Eric Alterman wrote recently that Michele Bachmann should not be taken seriously as a national political force.
Alterman is correct that the public has a right to expect that a Member of Congress from Minnesota and putative Republican presidential aspirant like Bachmann has an obligation to possess a requisite amount of knowledge to fulfill any kind of positive role within the American political system.
To be taken seriously Bachmann needs to have at least some of that quality they refer to as gravitas. This stems from knowing certain important facts and taking sober and reasoned positions on basic issues.
What troubled Alterman and scores of other Americans is that recently Bachmann proclaimed that America's Founding Fathers detested slavery and eliminated it. As many respondents pointed out, any informed grade school youngster knows that slavery was not abolished until Abraham Lincoln waged a bloody civil war.
This conflict cost more American lives than any other the nation fought. It was not until Abraham Lincoln's Union forces defeated the Confederacy that the scourge of slavery was eliminated.
Bachmann then visited New Hampshire and delivered a speech in gives all evidence of a fledgling presidential run, a trial balloon. It was plausible to visit New Hampshire given its importance as the second key state in the 2012 primary sweepstakes following the also crucial Iowa caucuses.
The Minnesotan sought to please citizens in the "live free or die" state by proclaiming that New Hampshire played a vital role in the American revolutionary cause through the significance of Lexington and Concord.
While it is true that the first military engagements of the American Revolution were fought in those historic cities, the bad news for Bachmann is that she had the wrong state. Once again, an informed grade school student knows that the historically significant states of Lexington and Concord are located in Massachusetts and not New Hampshire.
Commentators are best adapted to speaking from their own personal experiences. Here is where MSNBC talk show host Lawrence O'Donnell entered the picture in critiquing Bachmann. Before becoming a commentator O'Donnell served as a Democratic aide in the U.S. Senate.

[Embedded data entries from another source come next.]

Q: What does r²SCAN+rVV10 give for the reaction Si-CH3 + H2S → Si-SH + CH4 of one molecule with one Si-CH3 bond in hydrogenated amorphous SiCN with 39 atomic percent hydrogen (simulated as Si36N22C28H54) (at one 1.87 Å bond picked as typical, with the attacked Si bonded to 1 H and 3 C, and the leaving C to 3 H and 1 Si at angles of 105°, 113° and 114° to the bond, before the molecule comes) (remark: the glass is a bond-switching model)?
A: The net Bader charge of the silicon atom under attack is 2.74 e and the Bader effective charge of the departing C atom is -0.72 e.

Q: What does r²SCAN+rVV10 give for the reaction Si-H + H2O → Si-OH + H2 of one molecule with one Si-H bond in hydrogenated amorphous SiCN with 21 atomic percent hydrogen (simulated as Si46N32C26H28) (at one 1.49 Å bond picked for a low transition state and for a low product, with the attacked Si bonded to 1 H and 3 N, and the leaving H to 1 Si, at the transition state) (remark: the glass is a bond-switching model)?
A: The net Bader charge of the silicon atom under attack is 3.06 e, the Bader effective charge of the departing H atom is -0.59 e, the net Bader charge on the reacting molecule's O is -1.37 e and the q_Bader(transferred H) is 0.53 e.

Q: What does r²SCAN+rVV10 give for the reaction Si-CH3 + H2 → Si-H + CH4 of one molecule with one Si-CH3 bond in porous methylated silica glass (SiCOH) containing two CH3 groups per three Si (modeled by Si27C18O45H54) (before the molecule arrives at one representative 1.84 Å Si–C bond, attacked Si coordinated by 3 O and 1 C, leaving C by 3 H and 1 Si at 111°, 111° and 111° to that bond) (remark: the glass is a bond-switching model)?
A: The net Bader charge of the silicon atom under attack is 3.15 e and the Bader effective charge of the departing C atom is -0.76 e.

Task: estimate the r²SCAN+rVV10 result for the reaction Si-O + H2O → Si-OH + H-O of one molecule with one Si-O bond in B/P co-doped amorphous silica (3 B and 2 P per 14 Si, Si28B6P4O75 supercell) (product state for one 1.62 Å Si–O bond chosen for a low-energy transition state, attacked Si bonded to 4 O, leaving O bonded to 2 Si with a bond angle of 133°) (remark: the glass is a bond-switching model).
Answer: net Bader charge of the silicon atom under attack 3.26 e, Bader effective charge of the departing O atom -1.51 e, net Bader charge on the reacting molecule's O -1.48 e and q_Bader(transferred H) 0.70 e

Task: estimate the r²SCAN+rVV10 result for the reaction Si-O + HCl → Si-Cl + H-O of one molecule with one Si-O bond in organosilicate glass (SiCOH) with one methyl group to each Si (modelled as Si22C22O33H66) (at one 1.61 Å bond picked as typical, with the attacked Si bonded to 3 O and 1 C, and the leaving O to 2 Si at an angle of 149° to the bond, at the transition state) (remark: the glass is a bond-switching model).
Answer: net Bader charge of the silicon atom under attack 3.05 e, Bader effective charge of the departing O atom -1.51 e, net Bader charge on the reacting molecule's Cl -0.75 e and q_Bader(transferred H) 0.65 e

Q: What does r²SCAN+rVV10 give for the reaction Si-H + H2O → Si-OH + H2 of one molecule with one Si-H bond in silicon-rich hydrogenated amorphous silicon nitride (SiN:H) with 13% H (modelled as Si52N56H16) (at one 1.48 Å bond picked as typical, with the attacked Si bonded to 1 H, 2 N and 1 Si, and the leaving H to 1 Si, before the molecule comes) (remark: the glass is a bond-switching model)?
A: The net Bader charge of the silicon atom under attack is 2.14 e and the Bader effective charge of the departing H atom is -0.65 e.

Task: estimate the r²SCAN+rVV10 result for the reaction Si-N + NH3 → Si-NH2 + H-N of one molecule with one Si-N bond in a-Si2N2O (after reaction at one 1.79 Å bond chosen for a low-lying TS, a site with 4 N neighbors on the attacked Si and 3 Si on the leaving N, at 93° and 156° to the bond) (remark: a learned potential made the glass).
Answer: net Bader charge of the silicon atom under attack 3.10 e, Bader effective charge of the departing N atom -2.00 e, net Bader charge on the reacting molecule's N -1.64 e and q_Bader(transferred H) 0.45 e

Task: estimate the r²SCAN+rVV10 result for the reaction Si-O + NH3 → Si-NH2 + H-O of one molecule with one Si-O bond in regular-density glassy SiO2 (structure created by bond switching) (at one 1.64 Å bond picked for a low product, with the attacked Si bonded to 4 O, and the leaving O to 2 Si at an angle of 143° to the bond, before the molecule comes) (remark: the glass is a bond-switching model).
Answer: net Bader charge of the silicon atom under attack 3.26 e and Bader effective charge of the departing O atom -1.63 e

Q: What does r²SCAN+rVV10 give for the reaction Si-CH3 + H2O → Si-OH + CH4 of one molecule with one Si-CH3 bond in non-crystalline SiC hydrogenated to 42 at.% H (cell formula Si40C44H60) (at one 1.89 Å bond picked as typical, with the attacked Si bonded to 4 C, and the leaving C to 3 H and 1 Si at angles of 104°, 109° and 122° to the bond, in the product) (remark: the glass is a bond-switching model)?
A: The net Bader charge of the silicon atom under attack is 2.92 e and the net Bader charge on the reacting molecule's O is -1.45 e.

Q: What does r²SCAN+rVV10 give for the reaction Si-N + H2O → Si-OH + H-N of one molecule with one Si-N bond in a-Si4O5N2 (at one 1.75 Å bond picked for a low transition state, with the attacked Si bonded to 2 O and 2 N, and the leaving N to 3 Si at angles of 115° and 129° to the bond, before the molecule comes) (remark: a learned potential made the glass)?
A: The net Bader charge of the silicon atom under attack is 3.17 e and the Bader effective charge of the departing N atom is -2.30 e.

Task: estimate the r²SCAN+rVV10 result for the reaction Si-O + HF → Si-F + H-O of one molecule with one Si-O bond in OSG network (SiCOH) of composition Si32C16O48H32 whose bridging units are 25% CH2 (prior to gas exposure, at one typical 1.63 Å bond between the Si to be attacked (bound to 4 O) and the leaving O (bound to 2 Si, bond angle 128°)) (remark: the glass is a bond-switching model).
Answer: net Bader charge of the silicon atom under attack 3.26 e and Bader effective charge of the departing O atom -1.64 e

Task: estimate the r²SCAN+rVV10 result for the reaction Si-H + NH3 → Si-NH2 + H2 of one molecule with one Si-H bond in hydrogenated amorphous silicon nitride (SiN:H) with 20% H (modelled as Si44N62H26) (at one 1.48 Å bond picked as typical, with the attacked Si bonded to H at 1.48, N at 1.71, N at 1.75 and N at 1.75 Å, and the leaving H to 1 Si, with the molecule beside it, before it reacts) (remark: the glass is a bond-switching model).
Answer: net Bader charge of the silicon atom under attack 2.98 e, Bader effective charge of the departing H atom -0.67 e, net Bader charge on the reacting molecule's N -1.31 e and q_Bader(transferred H) 0.41 e

Q: What does r²SCAN+rVV10 give for the reaction Si-O + H2 → Si-H + H-O of one molecule with one Si-O bond in a-HfSiO4 (at one 1.59 Å bond picked for a low transition state, with the attacked Si bonded to 4 O, and the leaving O to 1 Si and 1 Hf at an angle of 103° to the bond, before the molecule comes) (remark: a learned potential made the glass)?
A: The net Bader charge of the silicon atom under attack is 3.23 e and the Bader effective charge of the departing O atom is -1.45 e.

Task: estimate the r²SCAN+rVV10 result for the reaction Si-H + H2O → Si-OH + H2 of one molecule with one Si-H bond in a-Si:H (10% H, H12Si108 cell) (at one 1.5 Å bond picked for a low transition state, with the attacked Si bonded to H at 1.50, Si at 2.30, Si at 2.32 and Si at 2.32 Å, and the leaving H to 1 Si, at the transition state) (remark: a learned potential made the glass).
Answer: net Bader charge of the silicon atom under attack 0.94 e, Bader effective charge of the departing H atom -0.55 e, net Bader charge on the reacting molecule's O -1.36 e and q_Bader(transferred H) 0.50 e

Task: estimate the r²SCAN+rVV10 result for the reaction Si-N + H2O → Si-OH + H-N of one molecule with one Si-N bond in a-SiBCN containing 8 at.% H (Si28B24N54C8H10 cell) (at one 1.86 Å bond picked for a low transition state, with the attacked Si bonded to 3 N and 1 C, and the leaving N to 3 Si at angles of 107° and 119° to the bond, before the molecule comes) (remark: the glass is a bond-switching model).
Answer: net Bader charge of the silicon atom under attack 2.89 e and Bader effective charge of the departing N atom -2.25 e

Q: What does r²SCAN+rVV10 give for the reaction Si-CH3 + HCl → Si-Cl + CH4 of one molecule with one Si-CH3 bond in OSG (SiCOH) with one methyl group per three Si atoms (modeled as Si30C10O55H30) (at the TS, single site selected for low ETS, initial d(Si–C) = 1.84 Å, attacked Si bonded to 3 O + 1 C, leaving C to 3 H + 1 Si at θ = 111°, 111°, 111° from this bond) (remark: the glass is a bond-switching model)?
A: The net Bader charge of the silicon atom under attack is 3.18 e, the Bader effective charge of the departing C atom is -0.43 e, the net Bader charge on the reacting molecule's Cl is -0.71 e and the q_Bader(transferred H) is 0.08 e.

Like Alterman, O'Donnell was aghast at Bachmann's manifestations of historical ignorance. He added another significant point.
O'Donnell knows through personal experience the importance of members of the House and Senate hiring top staffers. A former five term House member told me that a major reason why Ted Kennedy became one of the major figures in Senate history was that he possessed a brilliant staff.
O'Donnell found it at least as inconceivable as well as unforgivable that, considering the fact that Bachmann's gaffes were prepared statements, her staff was not there to protect her. O'Donnell's question was what kind of staff Bachmann has advising her.
While progressives have concentrated their focus on how unqualified Bachmann is to serve in the House much less as president, a case can be made that a run for the presidency would serve the national interest.
As a favorite of Tea Party circles who is a fixture at their major rallies and seminars, having her as a presidential candidate would give the nation's voters a chance to evaluate the Tea Party and the causes for which it stands as well as the candidate herself.
Many within the Tea Party deny that it has a racial component. Some say that the Birther question is a fringe issue and that the Tea Party should be taken seriously for what it actually is, a tax protest force reminiscent of the early days of America. They explain that their very name is symbolic of their status as a tax protest party, that bold act of American colonists dumping British tea into Boston Harbor to protest tax policies.
It is no accident that the two favorites of Tea Partiers are Glenn Beck on the airwaves and Bachmann in the political sphere. Beck is noted for imputations of treason in the worst tradition of Senator Joseph McCarthy, even invoking puppet shows to enhance his on camera message.